> _Work request_
Your job is to return every line in the data holding the string "system".

> _Data section_
{"compound": "HfTiO4", "space_group": "P21/m", "system": "(010) surface, 5.5 Å film", "method": "HSE06", "conduction band minimum below the vacuum level [eV]": 3.2}
{"compound": "3R-molybdenum disulfide", "system": "freestanding sheet, 2 monolayers", "method": "r2SCAN+D3(BJ)-ATM", "remark": "doubtful", "ionization energy [eV]": 5.7, "experiment": "MoS2 (2H monolayer, P63/mmc): ionisation energy 6.02 eV (monolayer, UPS)"}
Within WC, Al2 Fe1 La3 O9 (P4/mmm) ((001) biaxial strain, ε = +2.4%) is found to have a magnetic moment per atom of 0.21 μB/atom. FeMnPtNi (Pmmm) (+2% biaxial strain in the (001) plane) was studied in DFT (PBEsol), where its magnetic moment per atom equals 0.00 μB/atom. Co5Pd3 (C2/m) (-4.5% uniaxial strain along [010]) was studied in DFT (PBEsol), where its magnetic moment per atom equals 1.22 μB/atom. Fe4CoPt2Ni (Cm) was studied in optB88-vdW, where its magnetic moment per atom equals 1.67 μB/atom. Within PBE+U, Y2FeCoO6 (P21/c) is found to have a magnetic moment per atom of 0.50 μB/atom. Br1 Fe2 P1 (R$\bar{3}$m) was studied in DFT (PBE), where its magnetic moment per atom equals 0.54 μB/atom. Within DFT (r2SCAN), Co2 Fe5 Pd1 Pt2 (P4/mmm) is found to have a magnetic moment per atom of 1.97 μB/atom. Within rev-vdW-DF2, Mo1 Re1 S4 (P$\bar{6}$m2) is found to have a magnetic moment per atom of 0.06 μB/atom. Within DFT (PBEsol), Co1 Fe1 Pt6 (I4/mmm) is found to have a magnetic moment per atom of 0.00 μB/atom. Co2Si (Pnma) (spins ferromagnetic) was studied in DFT (LDA), where its magnetic moment per atom equals 0.23 μB/atom. Co3 Pt1 S2 Si1 (R$\bar{3}$m) was studied in DFT (PBE), where its magnetic moment per atom equals 0.36 μB/atom. alpha-MnTe (P63/mmc) (-3% biaxial strain in the (0001) plane) was studied in hybrid DFT (HSE06), where its magnetic moment per atom equals 0.00 μB/atom. Within DFT (PBE), Ge1 Sc2 Si1 V2 (P4mm) is found to have a magnetic moment per atom of 0.15 μB/atom. Ge1 Ni4 O8 Si1 (F$\bar{4}$3m) was studied in DFT (LDA), where its magnetic moment per atom equals 0.57 μB/atom. CoZrO3 (R3c) (on the lattice of MnZrO3) was studied in DFT (PBE), where its magnetic moment per atom equals 0.00 μB/atom. Fe3PdN (Pm-3m) was studied in revTPSS, where its magnetic moment per atom equals 1.66 μB/atom.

> _Response to the exercise_
{"compound": "HfTiO4", "space_group": "P21/m", "system": "(010) surface, 5.5 Å film", "method": "HSE06", "conduction band minimum below the vacuum level [eV]": 3.2}
{"compound": "3R-molybdenum disulfide", "system": "freestanding sheet, 2 monolayers", "method": "r2SCAN+D3(BJ)-ATM", "remark": "doubtful", "ionization energy [eV]": 5.7, "experiment": "MoS2 (2H monolayer, P63/mmc): ionisation energy 6.02 eV (monolayer, UPS)"}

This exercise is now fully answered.